What I am interested, is feasibility this: nowadays you can buy sailor lifejackets with personal EPIRB which pings the satellite with your location. I am sure that is a lot of waste weight, but then, Lufthansa is still serving food with steel utensil, so maybe its not as bad.
Also, randomly searching info about black boxes, I've found they have option for 90 day pinger batteries. Perhaps that could've aided MH370 search.
All the planes that disappeared recently (MH370, Egyptair, or AF447) all already had txt based systems that were sending home txt based maintenance messages. All it would take is to also ping a gps coordonate every minute. Doesn't seem very complicated to me. Probably doesn't even require a hardware upgrade.
If they had sent position, altitude and heading every minute (which requires very little bandwidth) literally millions of dollars would have been saved with both AF447 (which had ACARS info every 10min) and MH370
>Or just continously upload the data to the internet, should be quite feasible these days with satellites everywhere.
That would probably be a bit too much for existing satellite communication systems; while most flights wouldn't need to transmit such a signal most of the time (If a plane went missing over, say, the Midwest, we'd find it!), frequent transmissions from every flight over sea, for instance would probably overload today's networks - meaning you'd need to launch new satellites to provide this service, meaning it would be outrageously expensive, meaning it wouldn't happen.
However, if we relax the requirement to, say, once every five minutes or so, at least you'll have a much better idea of where something went down than 'Probably somewhere in the southern hemisphere.'
A quick googling tells me there are about 10000-15000 planes in the air around the world. GPS coordinates take less than 100 bytes, but let's give some headroom for plane ID, timestamp, etc.
That would mean about 1.5 megabytes per minute, globally. I think the global satellite network is easily up to the task.
The raw data rate is pretty low, but keep in mind that there's all sorts of signaling traffic going on just to establish a connection, depending on protocol requiring multiple transmit/receive cycles - which in turn means waiting. Again depending on protocol, you may also have to handle collisions (more than one transmission in the same channel at the same time) etc - while still maintaining service for the network's regular customers.

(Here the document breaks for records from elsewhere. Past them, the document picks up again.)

DFT-r2SCAN run on trigonal MoNb4Si3C8 (#156), biaxial ε_∥ = -0.8%, (0001) plane finished: D(E) averaged from about 0.4 eV below to about 0.4 eV above E_F = 0.436 states/eV per atom, E_strained − E_unstrained = 2.057 meV atom⁻¹, average in-plane stress (σ_xx + σ_yy)/2 (tensile > 0) = -3.106 GPa
r2SCAN+rVV10 run on monoclinic NbTa4CrSi6 (#10) finished: D(E) averaged from about 0.4 eV below to about 0.4 eV above E_F = 0.511 states/eV per atom, DOS spin polarization near E_F = 1.49 %, largest local spin magnetic moment μ_spin = 2.842 μB
DFT-r2SCAN run on monoclinic Pt5Ti3 (#10) finished: D(E) averaged from about 0.4 eV below to about 0.4 eV above E_F = 0.752 states/eV per atom, largest local spin magnetic moment μ_spin = 0.589 μB
r2SCAN-L run on cubic AlFe4Co8Si3 (#221) finished: D(E) averaged from about 0.4 eV below to about 0.4 eV above E_F = 0.662 states/eV per atom, DOS spin polarization near E_F = -47.25 %, largest local spin magnetic moment μ_spin = 2.914 μB
DFT-HSE06 run on monoclinic Cu5Fe3 (#10) finished: D(E) averaged from about 0.4 eV below to about 0.4 eV above E_F = 0.317 states/eV per atom, largest local spin magnetic moment μ_spin = 3.369 μB
DFT-r2SCAN run on orthorhombic Ni6Co2FeMn3 (#25), biaxial ε_∥ = -2%, (001) plane (remark: doubtful: it relaxed to a cell whose proportions differ from the given one's by over 8%) finished: D(E) averaged from about 0.4 eV below to about 0.4 eV above E_F = 0.603 states/eV per atom, DOS spin polarization near E_F = -49.37 %, largest local spin magnetic moment μ_spin = 3.585 μB, E_strained − E_unstrained = 11.27 meV atom⁻¹, average in-plane stress (σ_xx + σ_yy)/2 (tensile > 0) = -7.432 GPa
DFT-HSE06 run on VHf3S4Te4 (P3m1) finished: D(E) averaged from about 0.4 eV below to about 0.4 eV above E_F = 0.173 states/eV per atom, DOS spin polarization near E_F = 19.24 %, largest local spin magnetic moment μ_spin = 1.948 μB
BEEF-vdW run on CsUTiTe5 (Pmma) finished: D(E) averaged from about 0.4 eV below to about 0.4 eV above E_F = 0.714 states/eV per atom, DOS spin polarization near E_F = 51.76 %, largest local spin magnetic moment μ_spin = 1.987 μB
DFT-PBEsol run on tetragonal TlMoOF2 (#123), P4/mmm ordered phase finished: D(E) averaged from about 0.4 eV below to about 0.4 eV above E_F = 0.582 states/eV per atom, largest local spin magnetic moment μ_spin = 0.000 μB
HISS run on triclinic Sc4AsTeSe3 (#1), P1 ordered phase finished: D(E) averaged from about 0.4 eV below to about 0.4 eV above E_F = 0.271 states/eV per atom
DFT-r2SCAN run on tetragonal Al4PtNiIr4Mn2Zr4 (#121) finished: D(E) averaged from about 0.4 eV below to about 0.4 eV above E_F = 0.430 states/eV per atom
DFT-r2SCAN run on cubic Sc4GeTe3 (#221), ordered Immm structure with 50% unlike-atom pairs finished: D(E) averaged from about 0.4 eV below to about 0.4 eV above E_F = 0.476 states/eV per atom, ΔE relative to the Cmmm configuration = 75.56 meV atom⁻¹
HISS run on Hf3NbO8 (Cmmm) finished: D(E) averaged from about 0.4 eV below to about 0.4 eV above E_F = 0.210 states/eV per atom
rev-vdW-DF2 run on monoclinic PtSnTi2S8 (#10), biaxial ε_∥ = +1%, (001) plane finished: D(E) averaged from about 0.4 eV below to about 0.4 eV above E_F = 0.249 states/eV per atom, E_strained − E_unstrained = 1.523 meV atom⁻¹, average in-plane stress (σ_xx + σ_yy)/2 (tensile > 0) = 1.356 GPa
DFT (LDA) run on CoP2 (Pa-3) finished: D(E) averaged from about 0.4 eV below to about 0.4 eV above E_F = 0.735 states/eV per atom
optB88-vdW run on triclinic C4N5Se3 (#2), pressurized to 4.5 GPa finished: D(E) averaged from about 0.4 eV below to about 0.4 eV above E_F = 0.155 states/eV per atom
optPBE-vdW run on hexagonal Al3OsHf2 (#194) finished: D(E) averaged from about 0.4 eV below to about 0.4 eV above E_F = 0.654 states/eV per atom, isotropic shear modulus μ (Hill approximation) = 91.96 GPa, Young's modulus (Voigt–Reuss–Hill average) = 230.2 GPa, elastic stiffness constant C11 = 255.5 GPa, elastic stiffness constant C12 = 100.6 GPa, elastic stiffness constant C13 = 97.87 GPa
DFT-PBEsol run on orthorhombic Ni6CoFe5 (#71), using the Fe5CoPt6 cell parameters finished: D(E) averaged from about 0.4 eV below to about 0.4 eV above E_F = 0.984 states/eV per atom, DOS spin polarization near E_F = -63.49 %, largest local spin magnetic moment μ_spin = 2.983 μB
GFN1-xTB (tight binding) run on GeSi10C5 (P3m1), at 8 GPa finished: D(E) averaged from about 0.4 eV below to about 0.4 eV above E_F = 0.263 states/eV per atom
DFT-PBEsol run on V2RuIrRh8 (C2/m), +1.2% shear strain between [100] and [010] finished: D(E) averaged from about 0.4 eV below to about 0.4 eV above E_F = 0.924 states/eV per atom, E_strained − E_unstrained = 1.361 meV atom⁻¹, σ_shear = 2.737 GPa
optB88-vdW run on MoW3Te8 (Pm) finished: D(E) averaged from about 0.4 eV below to about 0.4 eV above E_F = 0.266 states/eV per atom
rSCAN run on tetragonal GaZr4B (#124), using the Ta4GaB cell parameters (remark: doubtful: the average over energy may be far from the value at the Fermi level itself, and can even change the other way) finished: D(E) averaged from about 0.4 eV below to about 0.4 eV above E_F = 0.788 states/eV per atom
vdW-DF-C09 run on hexagonal Al3NiCoIrZr3 (#189) finished: D(E) averaged from about 0.4 eV below to about 0.4 eV above E_F = 0.529 states/eV per atom
r2SCAN+rVV10 run on cubic SiTe2 (#205), uniaxial strain ε = +0.8% along [111] finished: D(E) averaged from about 0.4 eV below to about 0.4 eV above E_F = 0.556 states/eV per atom
DFT-PBEsol run on rhombohedral HgEu (#166) finished: D(E) averaged from about 0.4 eV below to about 0.4 eV above E_F = 3.368 states/eV per atom, DOS spin polarization near E_F = 80.24 %, isotropic shear modulus μ (Hill approximation) = 9.36 GPa, Young's modulus (Voigt–Reuss–Hill average) = 25.53 GPa, Γ-point frequency of the computational cell's topmost phonon branch = 102.4 cm⁻¹, largest local spin magnetic moment μ_spin = 6.928 μB
optB86b-vdW run on orthorhombic IrTa (#51) finished: D(E) averaged from about 0.4 eV below to about 0.4 eV above E_F = 0.773 states/eV per atom
DFT-r2SCAN run on BaAu2VSe4 (I222), spins alternating (001) planes finished: D(E) averaged from about 0.4 eV below to about 0.4 eV above E_F = 0.255 states/eV per atom, largest local spin magnetic moment μ_spin = 1.173 μB
vdW-DF-cx run on WFePt6 (P4/mmm) finished: D(E) averaged from about 0.4 eV below to about 0.4 eV above E_F = 0.927 states/eV per atom, largest local spin magnetic moment μ_spin = 3.185 μB
vdW-DF2 run on orthorhombic Ru6TaTi5 (#65) finished: D(E) averaged from about 0.4 eV below to about 0.4 eV above E_F = 0.570 states/eV per atom
DFT-r2SCAN run on WMo4Al3 (I4/mcm), on the lattice of WMo4Si3 finished: D(E) averaged from about 0.4 eV below to about 0.4 eV above E_F = 0.504 states/eV per atom
DFT-PBEsol run on monoclinic In8Ge3 (#12), biaxial ε_∥ = +3.6%, (001) plane (remark: doubtful) finished: D(E) averaged from about 0.4 eV below to about 0.4 eV above E_F = 0.453 states/eV per atom, E_strained − E_unstrained = 4.414 meV atom⁻¹
MS-PBEl run on Co3NiSe4S4 (C2/m) finished: D(E) averaged from about 0.4 eV below to about 0.4 eV above E_F = 0.479 states/eV per atom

Multiple short transmissions are more taxing than a few long ones.
Make it every 5min or 15min and most of the technical problems drop right out. And it's still super useful for this kind of thing at 20% or 7% of the bandwidth.

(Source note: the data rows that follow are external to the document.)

{"formula": "Zr₃MoRh₂ intermetallic", "sg": "P4/mmm, No. 123", "case": "Ti at the Zr position (14-fold site), 1 out of 12", "xc": "HISS", "mean density of states in a window of roughly ±0.4 eV centred on EF [states/eV per atom]": 0.440}
{"formula": "zirconium nickel phosphide (ZrNi₂P₂)", "sg": "I4/mmm, No. 139", "case": "Mo at the Zr position, 1 out of 5", "xc": "DFT (r2SCAN)", "mean density of states in a window of roughly ±0.4 eV centred on EF [states/eV per atom]": 0.393}
{"formula": "211 MAX phase vanadium aluminum carbide", "xc": "hybrid DFT (HSE06)", "mean density of states in a window of roughly ±0.4 eV centred on EF [states/eV per atom]": 0.421}
{"formula": "Pd₂In₃ intermetallic", "sg": "P3̄m1, No. 164", "case": "Li at the In position (6-fold site), 1 out of 18", "xc": "hybrid DFT (HSE06)", "remark": "doubtful", "mean density of states in a window of roughly ±0.4 eV centred on EF [states/eV per atom]": 0.237}
{"formula": "Nb2W2CN3", "sg": "P3m1", "case": "Ti substituting for Nb (site 1 of 4), 8.33% Ti", "xc": "DFT-PBEsol", "mean density of states in a window of roughly ±0.4 eV centred on EF [states/eV per atom]": 0.248}
{"formula": "TiAu9", "sg": "C2/m", "xc": "SG4", "mean density of states in a window of roughly ±0.4 eV centred on EF [states/eV per atom]": 0.463}
{"formula": "copper iodide (CuI₃)", "sg": "P1̄, No. 2", "case": "neutral interstitial O atom, supercell size: 32 atoms", "xc": "DFT-PBEsol", "mean density of states in a window of roughly ±0.4 eV centred on EF [states/eV per atom]": 0.517}
{"formula": "calcium platinum palladium silicide (Ca₂Pt₃PdSi₄)", "sg": "C222, No. 21", "case": "neutral Pd-on-Pt antisite (4-fold site), supercell size: 30 atoms", "xc": "DFT-PBEsol", "mean density of states in a window of roughly ±0.4 eV centred on EF [states/eV per atom]": 0.425}
{"formula": "Nb₄InSiC₂", "sg": "P6̄m2, No. 187", "case": "neutral Si vacancy, supercell size: 32 atoms", "xc": "DFT-PBEsol", "mean density of states in a window of roughly ±0.4 eV centred on EF [states/eV per atom]": 0.460}
{"formula": "magnesium iridium phosphide (MgIrP)", "sg": "P2₁/c, No. 14", "case": "Pt at the Ir position, 1 out of 8", "xc": "DFT (r2SCAN)", "mean density of states in a window of roughly ±0.4 eV centred on EF [states/eV per atom]": 0.210}
{"formula": "Sc₂Ir₅B₂Si", "sg": "P4/mbm, No. 127", "case": "neutral B vacancy, supercell size: 40 atoms", "xc": "DFT (r2SCAN)", "mean density of states in a window of roughly ±0.4 eV centred on EF [states/eV per atom]": 0.241}
{"formula": "palladium selenide (Pd₅Se₄)", "sg": "P2₁/c, No. 14", "case": "S at the Se position (site 1 of 2), 1 out of 16", "xc": "DFT (r2SCAN)", "mean density of states in a window of roughly ±0.4 eV centred on EF [states/eV per atom]": 0.434}
{"formula": "Au₄Li₂Pd intermetallic", "sg": "Immm, No. 71", "xc": "DFT (LDA)", "mean density of states in a window of roughly ±0.4 eV centred on EF [states/eV per atom]": 0.319}
{"formula": "tungsten digermanide", "sg": "I4/mmm, No. 139", "xc": "rVV10", "mean density of states in a window of roughly ±0.4 eV centred on EF [states/eV per atom]": 0.271}
{"formula": "Pd₃In₇ intermetallic", "sg": "Im3̄m, No. 229", "case": "Ga at the Pd position, 1 out of 12", "xc": "DFT-PBEsol", "mean density of states in a window of roughly ±0.4 eV centred on EF [states/eV per atom]": 0.239}
{"formula": "L12 Fe3Pt", "sg": "Pm-3m", "case": "Li substituting for Fe, 1 in 24", "xc": "hybrid DFT (HSE06)", "remark": "doubtful: the cells may differ in a second way, such as a distortion that only some of them made, so their differences needn't come from the stated change", "mean density of states in a window of roughly ±0.4 eV centred on EF [states/eV per atom]": 0.351, "spin polarisation in the vicinity of the Fermi level [%]": -48.35}
{"formula": "tantalum vanadium germanide (TaVGe)", "sg": "Pnma, No. 62", "xc": "MGGAC", "mean density of states in a window of roughly ±0.4 eV centred on EF [states/eV per atom]": 0.408}
{"formula": "calcium magnesium palladium antimonide (Ca₂MgPd₄Sb₃)", "sg": "P4̄m2, No. 115", "xc": "DFT-PBEsol", "mean density of states in a window of roughly ±0.4 eV centred on EF [states/eV per atom]": 0.462}
{"formula": "CaNb₆Sn₆ intermetallic", "sg": "P6/mmm, No. 191", "case": "Bi at the Sn position (site 2 of 3), 1 out of 18", "xc": "r2SCAN+rVV10", "mean density of states in a window of roughly ±0.4 eV centred on EF [states/eV per atom]": 0.456}
{"formula": "famatinite (Cu₃SbS₄)", "case": "Li at the Sb position, 1 out of 4", "xc": "vdW-DF3-opt2", "mean density of states in a window of roughly ±0.4 eV centred on EF [states/eV per atom]": 0.502}
{"formula": "hafnium molybdenum nitride (HfMoN)", "sg": "P4/nmm, No. 129", "case": "Zr at the Hf position, 25% Zr doping", "xc": "r2SCAN+SOC", "mean density of states in a window of roughly ±0.4 eV centred on EF [states/eV per atom]": 0.376}
{"formula": "ordered NpAs₀.₅P₀.₅", "sg": "P4/mmm, No. 123", "xc": "LDA (VWN)", "mean density of states in a window of roughly ±0.4 eV centred on EF [states/eV per atom]": 2.531, "spin polarisation in the vicinity of the Fermi level [%]": 85.81, "maximum local spin moment [μB]": 3.465}
{"formula": "Y₂PTe", "sg": "R3m, No. 160", "case": "S at the P position, 14.3% S doping", "xc": "DFT (LDA)", "mean density of states in a window of roughly ±0.4 eV centred on EF [states/eV per atom]": 0.437}
{"formula": "Sn₄Se₄S", "sg": "Cm, No. 8", "xc": "DFT-PBEsol", "mean density of states in a window of roughly ±0.4 eV centred on EF [states/eV per atom]": 0.435, "E_mix (ref. Sn₄S₅ and Sn₄Se₅, both I4/m) [meV atom⁻¹]": 3.503}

What I am interested, is feasibility this: nowadays you can buy sailor lifejackets with personal EPIRB which pings the satellite with your location. I am sure that is a lot of waste weight, but then, Lufthansa is still serving food with steel utensil, so maybe its not as bad.
Also, randomly searching info about black boxes, I've found they have option for 90 day pinger batteries. Perhaps that could've aided MH370 search.